Savoring Winter Before It’s Gone

     I am starting to feel that spring is around the corner.  But it is still winter for a few more weeks, so I will savor what’s left of it.  For my own enjoyment, and I hope for yours, I would like to share with you a few reflections on the passing season from a writer I love, Annie Dillard.  These excerpts are from her essay, aptly titled Winter, included in her 1974 book The Pilgrim at Tinker Creek.  I thank my friend Seth Binsted for reminding me of how much I love this book that I first read more than 30 years ago.

     Annie Dillard is both a naturalist and a gifted writer.  Her descriptions–and the wonders she describes–evoke many a ‘wow’ from me. 

     “It snowed.  It snowed all yesterday and never emptied the sky, although the clouds looked so low and heavy they might drop all at once with a thud.  The light is diffuse and hueless, like the light on paper inside a pewter bowl.  The snow looks light and the sky dark, but in fact the sky is lighter than the snow.  Obviously the thing illuminated cannot be lighter than its illuminator.  The classical demonstration of this point involves simply laying a mirror flat on the snow so that it reflects in its surface the sky, and comparing by sight this value to that of the snow.  This is all very well, even conclusive, but the illusion persists.  The dark is overhead and the light at my feet;  I’m walking upside-down in the sky.”

     “Sant-Exupery says that when flocks of wild geese migrate high over a barnyard, the cocks and even the dim, fatted chickens fling themselves a foot or so into the air and flap for the south.”

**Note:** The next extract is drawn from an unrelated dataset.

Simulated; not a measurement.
{"formula": "Rb2TlNpO6", "space_group": "I4/mmm", "property": "Mössbauer parameters", "of": {"nucleus": "237Np"}, "method": {"name": "r²SCAN", "program": "dft", "known_error": "In our tests its isomer shifts missed 6 measured ones by 6 mm/s on average, of a range of 92."}, "notes": ["The parameters are for atoms at rest. They are calculated with harder PAW data than usual. Velocities are for the γ ray of 59.54 keV. The coupling is eQVzz, for the ground level's tabulated quadrupole moment Q of +3886 mb (Stone, IAEA, INDC(NDS)-0833, 2021).", "The isomer shift is against NpAl₂, from the density at the nucleus by a straight line that is fitted to the measured shifts of 6 sites. So few sites, of which only one is in a metal, make the known error itself unsure. The one of Np(VI) was missed by 16 mm/s when it was left out of the fit. We haven't compared this nucleus's calculated couplings with measured ones.", "Spin–orbit coupling is left out, which can move the gradients at and beside Tl and Np. In our tests it moved some heavy elements' by next to nothing, and Bi's in Bi₂Se₃ by over half.", "The remaining notes are on the crystal's structure and ground state.", "Where empty 5f levels set the gap, that in r²SCAN can be far narrower than a hybrid functional's, and we haven't tested it against measurement.", "With spin–orbit coupling a gap in r²SCAN is usually too narrow, so it needn't be nearer the real one than the gap without."], "structure": {"cell": {"a": 6.267, "c": 8.446}, "sites": [["Rb", "4d", 0, 0.5, 0.25], ["Tl", "2a", 0, 0, 0], ["Np", "2b", 0, 0, 0.5], ["O", "4e", 0, 0, 0.2386], ["O", "8h", 0.2827, 0.2827, 0]], "relaxed_in": "r²SCAN", "starting_structure": "a calculated one from the Alexandria database"}, "values": {"sites": {"Np": {"isomer_shift_mm_per_s": -77, "quadrupole_coupling_mm_per_s": -61.27, "Vzz_1e21_V_per_m2": -31.3, "asymmetry": 0, "Vzz_axis": "along c"}}}, "ground_state": {"method": "r²SCAN", "program": "dft", "energy_above_hull_meV_per_atom": 40, "magnetic_order": "none"}, "run_times": {"this_property": ["r²SCAN single point with electric field gradients (10 atoms, 6×6×6 k-mesh, 800 eV cutoff): 14 s on 4 vCPUs (AMD EPYC)."]}}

     “Yesterday I watched a curious nightfall.  The cloud ceiling took on a warm tone, deepened, and departed as if drawn on a leash.  I could no longer see the fat snow flying against the sky;  I could see it only as it fell before dark objects.  Any object at a distance–like the dead, ivy-covered walnut I see from the bay window–looked like a black-and-white frontispiece seen through the sheet of white tissue.  It was like dying, this watching the world recede into deeper and deeper blues while the snow piled;  silence swelled and extended, distance dissolved, and soon only concentration at the largest shadows let me make out the movement of falling snow, and that too failed.  The snow on the yard was blue as ink, faintly luminous;  the sky violet.  The bay window betrayed me, and started giving me back the room’s lamps.  It was like dying, that growing dimmer and deeper and then going out.”

One Response to “Savoring Winter Before It’s Gone”

  1. Jean Larson Says:

    I loved reading Annie Dillard’s books many years ago. She taught me to examine every aspect of the shoreline around the lake I was visiting at the time.
    It may be time to revisit Pilgrim at Tinker Creek. Thank you for bringing her back.